Inspector Faults Energy Department Over Loan Program


WASHINGTON — Poor record-keeping by the Energy Department has made it difficult for managers to document how decisions were reached in its $71 billion loan guarantee program, the department’s inspector general said in an audit released on Monday.

By the end of last year, the department had made eight loan guarantees totaling $3.9 billion and made conditional commitments for another $12 billion under the program, which was created by the Energy Policy Act of 2005, during the Bush administration. The first loan offer did not come through until March 2009, after President Obama had taken office and the program had received more money under the stimulus act.

The new audit examined 18 loans or conditional loan commitments and found that for three, no information had been placed in the department’s central archives. Only limited data was kept for 12, said the report from the inspector general, Gregory H. Friedman.

The report did not identify the projects that fell into either category or judge the quality of any of the loan decisions. But it warned that poor record-keeping “leaves the department open to criticism that it may have exposed the taxpayers to unacceptable risks associated with these borrowers.”

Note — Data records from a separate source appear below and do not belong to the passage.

Crystal record: Ca3Mg2Ni13 (R-3m)

The starting structure is Materials Project mp-1227816.

Method
VASP relaxed the atoms and the lattice in PBE, with PBE PAW potentials (Mg, Ca_pv, Ni_pv), a 520 eV cutoff, Gaussian smearing of 0.1 eV and 6×6×6 k-points along the computed cell's own vectors. The spins are collinear and spin–orbit coupling is left out, so no moment has an orbital part. An atom's moment is the part within a sphere round it, so the atoms' moments needn't add up to the cell's. In a test, a search of spin orders like the one below ended with antiparallel spins for three in four known antiferromagnets, and with parallel ones for seven in eight ferromagnets.

Computing times, on virtual CPUs of a shared Intel Xeon server
Method | k-points | Work | Runs | Total CPU time
PBE (VASP) | 6×6×6 | 1 cell of 18 atoms, relaxed | 3 | 3.4 h
A total includes any relaxation, mostly from another method's geometry, and further runs for band edges, spin states, other properties or references, whose cells and meshes can differ.

The PBE formation energy is against the pure elements, each relaxed by the same method, and has no fitted corrections. In a test on known compounds, such values lay typically 0.05 eV per atom from measured enthalpies, and over 0.18 in one case of ten. It doesn't show whether the crystal is stable against other compounds.

Structure
The crystal is trigonal (R-3m). Its 18-atom cell in POSCAR format:
Ca3Mg2Ni13
1.0
2.462 4.2644 0
-2.462 4.2644 0
0 -2.8429 12.0366
Mg Ca Ni
2 3 13
Direct
0.5917 0.5917 0.775
0.4083 0.4083 0.225
0.5 0.5 0.5
0.9572 0.9572 0.8715
0.0428 0.0428 0.1285
0.8341 0.8341 0.5022
0.1659 0.1659 0.4978
0.5528 0.0555 0.6638
0.0555 0.5528 0.6638
0.0555 0.0555 0.6638
0.4472 0.9445 0.3362
0.9445 0.4472 0.3362
0.9445 0.9445 0.3362
0.7228 0.7228 0.1684
0.2772 0.2772 0.8316
0.5 0 0
0.5 0.5 0
0 0.5 0

Spin moments in μB, in the same order of atoms:
PBE: 0.00 0.00 −0.04 −0.03 −0.03 0.39 0.39 0.34 0.34 0.34 0.34 0.34 0.34 0.16 0.16 0.16 0.16 0.16

Results
Property | Method and value
Net spin moment of the 18-atom cell | PBE gives 3.30 μB
Formation energy | PBE gives −0.171 eV/atom
Volume | PBE gives 14.04 Å³ per atom

In PBE the state given has parallel spins, and no gap or one of under 0.1 eV. Its spins started with sizes of 1.5 μB on Ni. The crystal was first relaxed from a start with parallel spins, and one other pattern of signs was then tried at that geometry. The first state is the one given. The other had antiparallel spins that cancel, and lay 5 meV per atom of Ni above it. So small a difference leaves the true order open. The relaxation kept the symmetry of the atoms and their starting spins. Any distortions of under 0.02 Å were then averaged out.

Experiment
The measured lattice constant a is 4.9783 Å (Zhang et al., 2009), while PBE gives 4.924 Å. The measured lattice constant c is 36.18 Å (Zhang et al., 2009), while PBE gives 36.110 Å.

The guarantees have gone to solar companies, battery companies and other ventures with clean energy technologies that are too untried to qualify for ordinary commercial financing.

Officials in the loan guarantee program, a centerpiece of the Obama administration’s energy policy, told auditors that they based their loan decisions “on the professional judgment of experienced staff,” the report said. But many of the decisions “resulted from informal deliberations or were documented in e-mails that were not maintained,” it added.

Documents that justified decisions “did not always describe actions officials told us they took to address, mitigate and/or resolve risks,” the audit said. Some managers told auditors that they were not even aware that Energy Department policy required such documents to be retained.

Last July, the effort was also faulted in a study by the Government Accountability Office that said the Energy Department had failed to establish clear goals for it in areas like the number of jobs to be created.

The Energy Department, which lacks experience in overseeing this type of program, has also drawn criticism for its slowness in getting the loans out the door. And it faced scrutiny for its first loan guarantee, $535 million for Solyndra, a solar panel manufacturer in California, to build a state-of-the-art robotics plant.

Not long after completing that factory in 2010, the company shut down an older one and laid off some workers, citing adverse market conditions. Solyndra’s future remains uncertain, although it recently secured some private financing.

The audit does not cite that loan guarantee.

The report emphasizes that in guaranteeing risky loans, the government must be prepared to provide proper documentation on how it evaluated the risks — not only to justify the loans politically, but also to protect taxpayer interests in court if there is a default.

Despite the criticisms, it is clear from some recent developments that the Department of Energy has taken a firm line in some cases. For example, negotiations on a loan guarantee for a proposed nuclear plant near Lusby, Md., broke down last fall because the department was demanding an up-front payment from the partnership seeking to build it, as compensation to taxpayers for the risk.

But the partnership said the department’s estimate of the risk and the up-front sum demanded were unreasonably high.